_Work instruction_.
Based on the text on poetry and the poet's exchange with the world, what are the answers to these?
(a) Which two adjectives describe the violence of which poetry is an expression?
(b) What do innocence and grace ensure, according to Kocbek?
(c) From which collection does the poem Indestructible Matter come?

_Text under study_.
Poetry therefore testifies to that precarious and mysterious dynamic through which the poet's social engagement and the world's »urge« meet; poetry is the exchange between them. It is an ambiguous exchange: of small things for big ones, but also of riches for inexpensive things. Poetry is an »overcoming of evil«, and yet it is in itself also an »expression of violence«. This violence is both »wild« and »gentle«. Everything that happens in poetry is always »in between«, going in circles, in a perennial, never »finished« interaction between discovering and concealing the world, between its transparentness and its mystery, between man's articulation of things and their chiaroscuro identity. Man reaches into things as things reach into him, but in between there is always a gap impossible to bridge. Poetry, both a testimony to one's social engagement in the world and the world's being, thus requires »innocence and grace«, which according to Kocbek ensure an »equilibrium« in our interaction with things; innocence means openness of one's articulation and one's social engagement, grace means openness of the world. This is an equilibrium of »fear«, for the dynamics between man and his world is uncertain, unpredictable and exhausting. As the lines in the poem Indestructible Matter reveal (from the collection Bride Dressed in Black), or the poem Anything is Possible from this book reveal, this dynamics is invested with »a terrible possibility of any event's occurrence«: it is constantly open to »any possibility from the lightest discovery to the darkest catastrophe«.

_Dataset content_.
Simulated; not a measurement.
{"formula": "RbBr2F11", "space_group": "I4/mcm", "property": "relaxed structure and formation energy", "method": {"name": "r²SCAN", "program": "dft", "known_error": "On oxides and halides in our tests, it missed measured formation enthalpies by 0.07 eV per atom and volumes by 1% on average. Its competing phases and elements may have used any of our builds. Put on one zero, their energies agreed within 0.13 meV per atom in nine of ten, but about one magnetic run in fifty ended in another state."}, "notes": ["A learned potential took the relaxation's first steps, and DFT finished it. No distortion of lower symmetry was looked for, except any that an order of spins or orbitals brings, so the crystal may be unstable against one.", "The hull is built from a list of measured and predicted phases of these elements, in the same method. Most of those were relaxed by a learned potential and then loosely by DFT, which in a few left the potential's cell as it was.", "A label such as F1 counts that element's sites, in the structure's order.", "The formation energy is relative to bcc Rb, solid Br₂ and F₂ molecules.", "The gap of a halide in r²SCAN is typically 25 to 35% too narrow, by our tests."], "structure": {"cell": {"a": 9.663, "c": 11.548}, "sites": [["Rb", "4a", 0, 0, 0.25], ["Br", "8h", 0.1598, 0.6598, 0], ["F", "4d", 0, 0.5, 0], ["F", "8h", 0.2876, 0.7876, 0], ["F", "32m", 0.0735, 0.2363, 0.3875]], "relaxed_in": "r²SCAN", "before_relaxation": {"source": "a calculated one from the Alexandria database", "space_group": "Ibam", "cell": {"a": 9.82, "b": 9.944, "c": 11.265}, "sites": [["Rb", "4a", 0, 0, 0.25], ["Br", "8j", 0.1521, 0.3426, 0], ["F", "4d", 0.5, 0, 0], ["F", "8j", 0.2225, 0.7121, 0], ["F", "16k", 0.061, 0.2448, 0.1173], ["F", "16k", 0.2445, 0.0719, 0.3828]]}}, "values": {"formation_energy_eV_per_atom": -1.312, "energy_above_hull_meV_per_atom": 14, "cohesive_energy_eV_per_atom": 2.25, "band_gap_eV": 3.54, "gap_is_direct": true, "least_direct_gap_eV": 3.54, "density_g_per_cm3": 2.8, "volume_Å3_per_atom": 19.25, "magnetic_order": "none", "dimensions_of_bonding": 3, "is_polar": false, "nearest_neighbours_Å": {"Br–F": 1.75, "Rb–F": 2.87}, "neighbours": {"Rb": "8 F at 2.87 Å [RbF₈ square antiprism]", "Br": "6 F (1 at 1.75, 4 at 1.84 and 1 at 2.18 Å)", "F1": "2 Br at 2.18 Å (180° apart)", "F2": "1 Br at 1.75 Å", "F3": "1 Br at 1.84 Å and 1 Rb at 2.87 Å"}, "lowest_mixture_of_other_formulas": [{"formula": "RbBrF6", "space_group": "R-3", "share_of_atoms": 0.571, "formation_energy_eV_per_atom": -1.576, "structure_is_by_analogy": true}, {"formula": "BrF5", "space_group": "P-1", "share_of_atoms": 0.429, "formation_energy_eV_per_atom": -0.994, "structure_is_by_analogy": true}], "energy_above_that_mixture_meV_per_atom": 14}, "notes_on_the_results": {"notes": ["The crystal's relaxation began in space group Ibam with 28 atoms in the primitive cell, and ended within 0.03 Å of the higher symmetry of space group I4/mcm.", "Through its 6 F, Br shares a corner with 1 Br (Br–F–Br 180°). That count leaves out Rb.", "Another structure of this formula, one from Alexandria in space group Ibam, is level with the crystal, and has nearly the same volume.", "No moments survive from a start with parallel spins.", "The band gap is direct, at the zone-boundary point k = (0, 0, 1). Here k is in the reciprocal axes of the conventional cell."]}, "run_times": {"relaxation_and_ground_state": ["The learned potential PET-MAD, first guess at the structure, which DFT may not use (28 atoms): 22 s on 4 vCPUs (Intel Xeon).", "r²SCAN single point (28 atoms, 3×3×3 k-mesh, spin-polarised): 14 s on 16 vCPUs (Intel Xeon).", "r²SCAN relaxation, 3 runs (28 atoms): from 12 s (16 k-points, 2 steps) to 25 s (3×3×3 k-mesh, 9 steps) on 16 vCPUs (Intel Xeon), summing to 57 s.", "r²SCAN single point with band energies, 2 runs (28 atoms, 16 k-points): 11 s (bands at 18 k-points) and 33 s (bands at 44 k-points) on 16 vCPUs (Intel Xeon).", "Together these used 32 vCPU-minutes."]}}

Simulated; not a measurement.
{"formula": "Al2AsP", "space_group": "P-4m2", "property": "point defect", "of": {"defect": "interstitial As"}, "method": {"name": "HSE06 supercell at one k-point, with the atoms held where r²SCAN left them after a search in PBEsol, and corrected for its size", "program": "VASP 6.6.1, with our DFT code for the band gap and the permittivities, and pydefect 0.10.1 for the correction"}, "notes": ["Charges from +3 to −3 were calculated, in a supercell of 48 atoms whose images lie 10.4 Å apart. There, at one mean-value k-point, away from Γ, VASP relaxed 34 defect structures with PBEsol, and then, with r²SCAN, the best at each charge that the defect held. A relaxation stops, often at its first step in the second functional, once it is predicted to gain under 4 meV more in the first or 8 meV in the second, and that gain is counted. One that runs out of steps may have up to 50 meV left. The size correction (after Kumagai and Oba) uses a static permittivity of 9.8 to 9.9 by axis.", "Only its likeliest places were calculated, so a lower one may have been missed. Only the nearest neighbours are listed, so longer bonds may be left out.", "The remaining notes are on the crystal's structure and ground state.", "The gap in r²SCAN is typically 20 to 30% too narrow, by our tests."], "caution": "Some of these results are doubtful; see the notes after them.", "values": {"host_band_gap_eV": 1.92, "stable_charges": [3, 1, -1], "further_charges_may_be_stable": true, "transition_levels": [{"charges": "+3/+1", "above_valence_band_eV": 0.21, "below_conduction_band_eV": 1.71}, {"charges": "+1/-1", "above_valence_band_eV": 1.24, "below_conduction_band_eV": 0.68}]}, "structure": {"cell": {"a": 3.943, "c": 5.578}, "sites": [["Al", "2g", 0, 0.5, 0.2581], ["As", "1a", 0, 0, 0], ["P", "1c", 0.5, 0.5, 0.5]], "relaxed_in": "r²SCAN", "starting_structure": "a calculated one, made by putting other elements into a structure from the Materials Project or the Crystallography Open Database and relaxing it with the learned potential PET-OMat"}, "ground_state": {"method": "r²SCAN", "program": "our DFT code", "energy_above_hull_meV_per_atom": 7, "magnetic_order": "none"}, "notes_on_the_results": {"notes": ["VASP then ran HSE06 on five of the defect's structures and on the perfect cell, with the atoms held. Those are the states that were stable in r²SCAN or might become so, and the hybrid hasn't tested any other charge. The valence-band top is the perfect cell's highest level, moved by r²SCAN's step from its k-point to the true top, and the gap of 1.9 eV is HSE06's by our DFT code.", "As the Fermi level rises through the gap, the defect's charge goes from +3 to +1, then −1. (+3/+1) lies 0.21 eV above the valence-band top and 1.71 eV below the conduction-band bottom. It takes more than one electron at once, but there the charge +2 lies 0.08 eV higher, so near that a negative U isn't shown. (+1/−1) lies 1.24 eV above the valence-band top and 0.68 eV below the conduction-band bottom. It takes more than one electron at once, but there the charge 0 lies 0.04 eV higher, so near that a negative U isn't shown.", "Counting from the valence-band top, the study from r²SCAN's energies, in the same gap, has (+3/+1) at 0.25 eV; (+1/0) at 1.18 eV; (0/−1) at 1.21 eV.", "At a charge of −1, it has 3 Al at 2.31 to 2.56 Å and 1 P at 2.31 Å, and one P atom has moved 1.2 Å away from it. At a charge of +1, it has 1 Al at 2.30 Å and 2 As at 2.42 Å, and one Al atom has moved 1.0 Å away from it. At a charge of +3, it has 4 Al at 2.66 to 2.69 Å, 2 P at 2.74 to 2.78 Å and 4 As at 2.76 to 2.80 Å.", "That near the valence-band top, and at so high a charge, (+3/+1) may not lie in the gap at all, given the error of the correction for the cell's size. The search stops at a charge of +3, though the defect has more electrons to lose. So a level may be missing where the Fermi level is low.", "Another form of this crystal is 3 meV per atom lower, so this one may be unstable to a distortion that this supercell can't hold."], "on_the_method": {"known_error": "This sort of defect wasn't checked systematically, but donors' levels deeper than 0.1 eV were 0.3 eV from measured ones on average, and anion vacancies' 0.5 eV."}}, "run_times": {"this_property": ["Our DFT code, r²SCAN single point (4 atoms, 96 k-points): 5 s on 4 vCPUs (AMD EPYC).", "Our DFT code, HSE06 single point (4 atoms, 108 k-points): 10 s on 16 vCPUs (AMD EPYC).", "Our DFT code, r²SCAN single point with band energies (4 atoms, 216 k-points, bands at 4 k-points): 6 s on 4 vCPUs (AMD EPYC).", "Our DFT code, r²SCAN DFPT Γ-point phonons, permittivity and Born charges with their ground state (4 atoms, 245 k-points, 700-point k-mesh for the density and further k-points of its own for the field's response): 57 s on 4 vCPUs (AMD EPYC).", "pydefect, finite-size charge corrections, 45 runs: 2 to 3 s each on 4 vCPUs, summing to 93 s.", "Its runs, timed or not, include those on the perfect crystal, and the semilocal search for the defect's structures."]}}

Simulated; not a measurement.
{"formula": "Be4Te3Se", "space_group": "P-4m2", "property": "point defect", "of": {"defect": "Se vacancy"}, "method": {"name": "HSE06 supercell at one k-point, with the atoms held where r²SCAN left them after a search in PBEsol, and corrected for its size", "program": "VASP 6.6.1, with our DFT code for the band gap and the permittivities, and pydefect 0.10.1 for the correction", "known_error": "Seven anion vacancies' levels were 0.5 eV from measured ones on average."}, "notes": ["Charges from +2 to −4 were calculated, in a supercell of 64 atoms whose images lie 11.1 Å apart. There, at one mean-value k-point, away from Γ, VASP relaxed 21 defect structures with PBEsol, and then, with r²SCAN, the best at each charge that the defect held. A relaxation stops, often at its first step in the second functional, once it is predicted to gain under 4 meV more in the first or 8 meV in the second, and that gain is counted. One that runs out of steps may have up to 50 meV left. The size correction (after Kumagai and Oba) uses a static permittivity of 8.1 to 8.2 by axis.", "The remaining notes are on the crystal's structure and ground state.", "The gap in r²SCAN is typically 20 to 30% too narrow, by our tests.", "With spin–orbit coupling a gap in r²SCAN is usually too narrow, so it needn't be nearer the real one than the gap without."], "caution": "Some of these results are doubtful; see the notes after them.", "structure": {"cell": {"a": 3.92, "c": 11.049}, "sites": [["Be", "2g", 0, 0.5, 0.13], ["Be", "2g", 0, 0.5, 0.6103], ["Te", "1a", 0, 0, 0], ["Te", "2f", 0.5, 0.5, 0.2595], ["Se", "1d", 0, 0, 0.5]], "relaxed_in": "r²SCAN", "starting_structure": "a calculated one, made by putting other elements into a structure from the Materials Project or the Crystallography Open Database and relaxing it with the learned potential PET-OMat"}, "values": {"host_band_gap_eV": 2.63, "stable_charges": [2, 1, 0, -2], "transition_levels": [{"charges": "+2/+1", "above_valence_band_eV": 1.44, "below_conduction_band_eV": 1.19}, {"charges": "+1/0", "above_valence_band_eV": 1.6, "below_conduction_band_eV": 1.03}, {"charges": "0/-2", "above_valence_band_eV": 2.11, "below_conduction_band_eV": 0.51}]}, "ground_state": {"method": "r²SCAN", "program": "our DFT code", "energy_above_hull_meV_per_atom": 28, "magnetic_order": "none"}, "notes_on_the_results": {"notes": ["VASP then ran HSE06 on six of the defect's structures and on the perfect cell, with the atoms held. Those are the states that were stable in r²SCAN or might become so, and the hybrid hasn't tested any other charge. The valence-band top is the perfect cell's highest level, moved by r²SCAN's step from its k-point to the true top, and the gap of 2.6 eV is HSE06's by our DFT code. These values leave out spin–orbit coupling, which narrows the ground state's gap by 0.28 eV.", "As the Fermi level rises through the gap, the defect's charge goes from +2 to +1, then 0, then −2. (+2/+1) lies 1.44 eV above the valence-band top and 1.19 eV below the conduction-band bottom. (+1/0) lies 1.60 eV above the valence-band top and 1.03 eV below the conduction-band bottom. (0/−2) lies 2.11 eV above the valence-band top and 0.51 eV below the conduction-band bottom. It takes more than one electron at once (negative U), and there the charge −1 lies 0.26 eV higher.", "Counting from the valence-band top, the study from r²SCAN's energies, in the same gap, has (+2/+1) at 1.36 eV; (+1/0) at 1.56 eV; (0/−2) at 2.12 eV.", "At a charge of +2, its 4 nearest Be (at first 2.31 Å away) move about 0.7 Å outwards. At a charge of +1, with one unpaired electron and 67% of the atoms' spin on four Be, its 4 nearest Be (at first 2.31 Å away) move about 0.4 Å outwards. At a charge of 0, its 4 nearest Be (at first 2.31 Å away) move by under 0.05 Å on average. At a charge of −2, one Be atom nearby moves 2.5 Å, into the empty site, and then has 3 Be at 2.06 to 2.33 Å.", "At a charge of −2 it has in effect become Be on Se's site beside a vacancy of Be. No barrier to that change was calculated, so a plain vacancy may persist, with other levels. Only the nearest neighbours are listed, so longer bonds may be left out.", "The charge +1 is stable by only 0.08 eV, which is within this method's error, so it may not be stable at all. HSE06 often makes so wide a gap too narrow, by a few tenths of an eV or, in the widest, by over 2 eV, so levels may lie further from one edge or both than is given, and one just inside the true gap may be missed."]}, "run_times": {"this_property": ["Our DFT code, r²SCAN single point (8 atoms, 50 k-points): 6 s on 4 vCPUs (AMD EPYC).", "Our DFT code, HSE06 single point with band energies (8 atoms, 50 k-points, bands at 3 k-points): 40 s on 16 vCPUs (AMD EPYC).", "Our DFT code, r²SCAN single point with band energies (8 atoms, 128 k-points, bands at 4 k-points): 10 s on 4 vCPUs (AMD EPYC).", "Our DFT code, r²SCAN DFPT Γ-point phonons, permittivity and Born charges with their ground state (8 atoms, 100 k-points, further k-points of its own for the field's response): 30 s on 16 vCPUs (AMD EPYC).", "pydefect, finite-size charge corrections, 28 runs: 2 to 3 s each on 4 vCPUs (AMD EPYC), summing to 70 s.", "Its runs, timed or not, include those on the perfect crystal, and the semilocal search for the defect's structures."]}}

_Solution for this problem_.
(a) »Wild« and »gentle«.
(b) An »equilibrium« in our interaction with things.
(c) Bride Dressed in Black.